All four aspects seem to me to only be valid episcopal roles if pegged to absolutes, rather than the current statements, which seem completely relative.

But no under-shepherd can legitimately go against the Shepherd's teachings. And unity of the episcopal role must be both universal and historical. So all episcopal functions must be explicitly exercised in submission to Christ, in obedience to his teachings, and those of the Apostles and the Church universal and historical.

Without this clearly expressed, Bishops may find themselves attempting to be definers of the faith (both beliefs and practices), rather than defenders of the faith, and cut themselves off from their fellow Bishops.

Bishop Alan Wilson said...

Thanks, and my apologies for being rather busy when I should have gotten back more quickly on your insightful comments.
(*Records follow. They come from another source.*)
DFT results

BaRhSn4 (space group Cmcm) was studied in r2SCAN meta-GGA, where its resistivity times mean free path along worst axis equals 23.8 ×10⁻¹⁶ Ω m².
Within r2SCAN meta-GGA, CGaTi3 (space group P2/m) is found to have a plasma frequency of 2.86 eV, a rms Fermi velocity of 2.85 ×10⁵ m/s, a resistivity times mean free path of 18.6 ×10⁻¹⁶ Ω m², a lowest plasma frequency of 2.43 eV, a highest plasma frequency of 3.57 eV and a resistivity times mean free path along best axis of 12.8 ×10⁻¹⁶ Ω m².
braggite (PdPt3S4) was studied in r2SCAN meta-GGA, where its theoretical least direct gap with spin-orbit coupling equals 0.37 eV.
Within r2SCAN meta-GGA, O8TiZn4Zr (space group C2/m) is found to have a bulk over shear modulus of 2.69, a longitudinal sound speed of 6.72 km/s, a transverse sound speed of 3.35 km/s, a mean sound speed of 3.76 km/s, a Debye temperature of 499 K and a minimum lattice thermal conductivity of 1.5 W/(m K).
LuMn6Ge6 (space group P6/mmm) was studied in r2SCAN meta-GGA, where its permittivity at 633 nm (ε1) equals 4.9 and its permittivity at 633 nm (ε2) equals 25.
C11H18EuI2N4O3 (space group P-1) was studied in r2SCAN+rVV10, where its site moments (Eu) equals 6.51 μB.
Sr2PdCuAl4 (space group Amm2) was studied in r2SCAN meta-GGA, where its elastic constant (C11) equals 115 GPa, its elastic constant (C12) equals 40.1 GPa, its elastic constant (C13) equals 27.1 GPa, its elastic constant (C22) equals 132 GPa, its elastic constant (C23) equals 27.4 GPa and its elastic constant (C33) equals 78.3 GPa.
In12Mg2Sn5 (space group C2/m) was studied in r2SCAN meta-GGA, where its field gradient Vzz (Mg) equals 0.76 ×10²¹ V/m², its field gradient's asymmetry (Mg) equals 0.87, its quadrupole coupling size (Mg) equals 3.68 MHz and its highest NQR line (Mg) equals 0.994 MHz.
Within r2SCAN+rVV10, MnRb6Te4 (space group P6_3mc) is found to have an energy above hull of 0.0 meV/atom, a cohesive energy of 2.83 eV/atom, a density of 3.77 g/cm³ and a formation energy with spin-orbit coupling of -1.148 eV/atom.
Within HSE06 hybrid DFT, C5H3CdN5O2 (space group P21/c) is found to have a theoretical band gap of 3.49 eV.
C3H9F5OSiTe (space group P2_1/c) was studied in r2SCAN+rVV10, where its electrons per atom (filled shells, F 2p) equals 5.5 and its band centre from the valence band top (filled shells, F 2p) equals -4.35 eV.
Cl8Fr3Pu2 (space group P-1) was studied in r2SCAN+U, where its magnetisation equals 0.24 T.
Within HSE06 hybrid DFT, AmNbO6Sr2 (space group P2_1/c) is found to have a theoretical band gap of 2.76 eV.
Al5LaZn2 (space group Immm) was studied in r2SCAN meta-GGA, where its volume equals 18.6 Å³/atom.
Within r2SCAN meta-GGA, Mg3TaRh4 (space group R-3m) is found to have an interband ε2 (0.5 eV) of 71, an interband ε2 (0.75 eV) of 63, an interband ε2 (1 eV) of 34, an interband ε2 (1.25 eV) of 24, an interband ε2 (1.5 eV) of 20 and an interband ε2 (2 eV) of 19.
Nb3W5 (space group Im-3m) was studied in r2SCAN meta-GGA, where its interband ε2 (0.5 eV) equals 44, its interband ε2 (0.75 eV) equals 31, its interband ε2 (1 eV) equals 26, its interband ε2 (1.25 eV) equals 28, its interband ε2 (1.5 eV) equals 28 and its interband ε2 (2 eV) equals 20.
Within r2SCAN meta-GGA, Ru2Al (space group Cmcm) is found to have a states at the Fermi level per eV per atom of its element (Ru 4d) of 0.98 and a states at the Fermi level per eV per atom of its element (Al 3p) of 0.13.
Within r2SCAN meta-GGA, SrCaSn4 (space group F-43m) is found to have a states at the Fermi level per eV per atom of its element (Sr 4d) of 0.14, a states at the Fermi level per eV per atom of its element (Ca 3d) of 0.12, a states at the Fermi level per eV per atom of its element (Sn 5s) of 0.075 and a states at the Fermi level per eV per atom of its element (Sn 5p) of 0.22.
Within r2SCAN+rVV10, C10H8Br2N2Pb (space group C2/c) is found to have an energy above hull of 187 meV/atom, a cohesive energy of 4.97 eV/atom, a density of 2.86 g/cm³ and a formation energy with spin-orbit coupling of -0.114 eV/atom.
Within r2SCAN meta-GGA, Fe3Ti5 (space group P4/mmm) is found to have a hydrostatic bulk modulus of 154 GPa.
C12H8MnN2O4 (space group C2/c) was studied in r2SCAN+rVV10, where its quadrupole coupling size (Mn) equals 10.8 MHz and its highest NQR line (Mn) equals 3.11 MHz.
Within r2SCAN+rVV10, ordered LiI0.5Br0.5 (space group P3m1) is found to have a hole mass (in the ab plane) of 1.1 m_e and a hole mass (along c) of 30 m_e.
C10H12N2O2 (space group P-1) was studied in r2SCAN+rVV10, where its electrons per atom (filled shells, N 2p) equals 3.5 and its band centre from the valence band top (filled shells, N 2p) equals -5.42 eV.
Hf3CoAl3Ge2 (space group P-62m) was studied in r2SCAN meta-GGA, where its magnetic moment equals 0.15 μB/atom.
Cu2SbSe3 (space group C2/m) was studied in r2SCAN+rVV10, where its formation energy equals -0.14 eV/atom.
Ti2PdN (space group R3m) was studied in r2SCAN meta-GGA, where its magnetisation equals 0.047 T and its spin polarisation at Fermi level equals -19 %.
RbKPtP2 (space group Cmcm) was studied in r2SCAN+rVV10 shifted to the HSE06 gap, where its theoretical onset above band gap equals 0.07 eV, its onset of direct absorption at 10 per μm equals 1.78 eV and its efficiency of an ideal solar cell 0.5 μm thick by direct absorption equals 30.9 %.
Within r2SCAN meta-GGA, Ga2LaRh3 (space group P6/mmm) is found to have a wavelength (dip in reflectance) of 410 nm and a reflectance (dip in reflectance) of 44 %.
Within r2SCAN meta-GGA, Ba6Cu3O11Y (space group Cm) is found to have a mean Bader charge (Ba) of 1.53 e, a mean Bader charge (Y) of 2.14 e, a mean Bader charge (Cu) of 0.97 e and a mean Bader charge (O) of -1.29 e.
Ba2PdZn (space group R3m) was studied in r2SCAN+rVV10, where its formation energy equals -0.43 eV/atom.
Within r2SCAN meta-GGA, Au2BaGaGe (space group P4/nmm) is found to have a density of 9.78 g/cm³.
CoTaZr (space group Fddd) was studied in r2SCAN meta-GGA, where its plasma frequency equals 2.08 eV, its rms Fermi velocity equals 1.92 ×10⁵ m/s, its resistivity times mean free path equals 23.8 ×10⁻¹⁶ Ω m², its lowest plasma frequency equals 1.92 eV, its highest plasma frequency equals 2.24 eV and its resistivity times mean free path along best axis equals 20.8 ×10⁻¹⁶ Ω m².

Rosie, The great horror of North frican ecclesiology in the 3rd/4th century was the Donatist schism, which saw various alternative bishops knocking around the place simultaneously. Apart from the theological limitations, which weren't about Jurisdiction as much as the nature of episcopacy, It made for a Church that simply shattered when the Muslims arrived in North Africa. So, er, yes, there's a lot to be be said for what you're suggesting.

Alistair kenneth sent his address round us all before his late lamented retirement, and I greatly enjoyed it. I wish I'd seen it a few years ago!

John, I'd love to see the Banksy, which sounds fun. The four roles are not unique to bishops, simply distinctive of their ministry, which is shared with all disciples to a certain extent. The "episcope" is bigger than the episcopate, just as, I'd agree, our tradition or odaining cumulatively means the diaconal calling should remain active in priests and bishops — as should the lay calling of their baptism. Very much with you on this, Seeker.

Norah, differences over powers etc operate on a job description level. I would think the more clarity there is about the shaoe of the job, the more freedom there is to be pragmatically sensible about the job descriptions called for in each circumstance.

Finally David, thanks for drawing attention to the ontological dimension of ordination, on which Cyprian was very keen, and the principle of which is inherent in the concept of "in solidum". It was never, however, quite the whole story. If it were, all we'd need would be subscription to the creeds and scriptures of the Church (which we've always had), and there'd be no pressure for additional definitions of the faith in these terms. Some of the 19th Century Anglo-Catholics I studied, for example, insisted that no bishop could ask them to stop using incense without acting ultra vires. few of us would want to apply your principle in that way, surely. So we'd all agree about the principle, but the devil would be in the detail of applying it, apart from in the broadest terms to the faith as defined by the historic creeds. This would not be enough for some pressure groups today, who would want to define the true faith more tightly than that.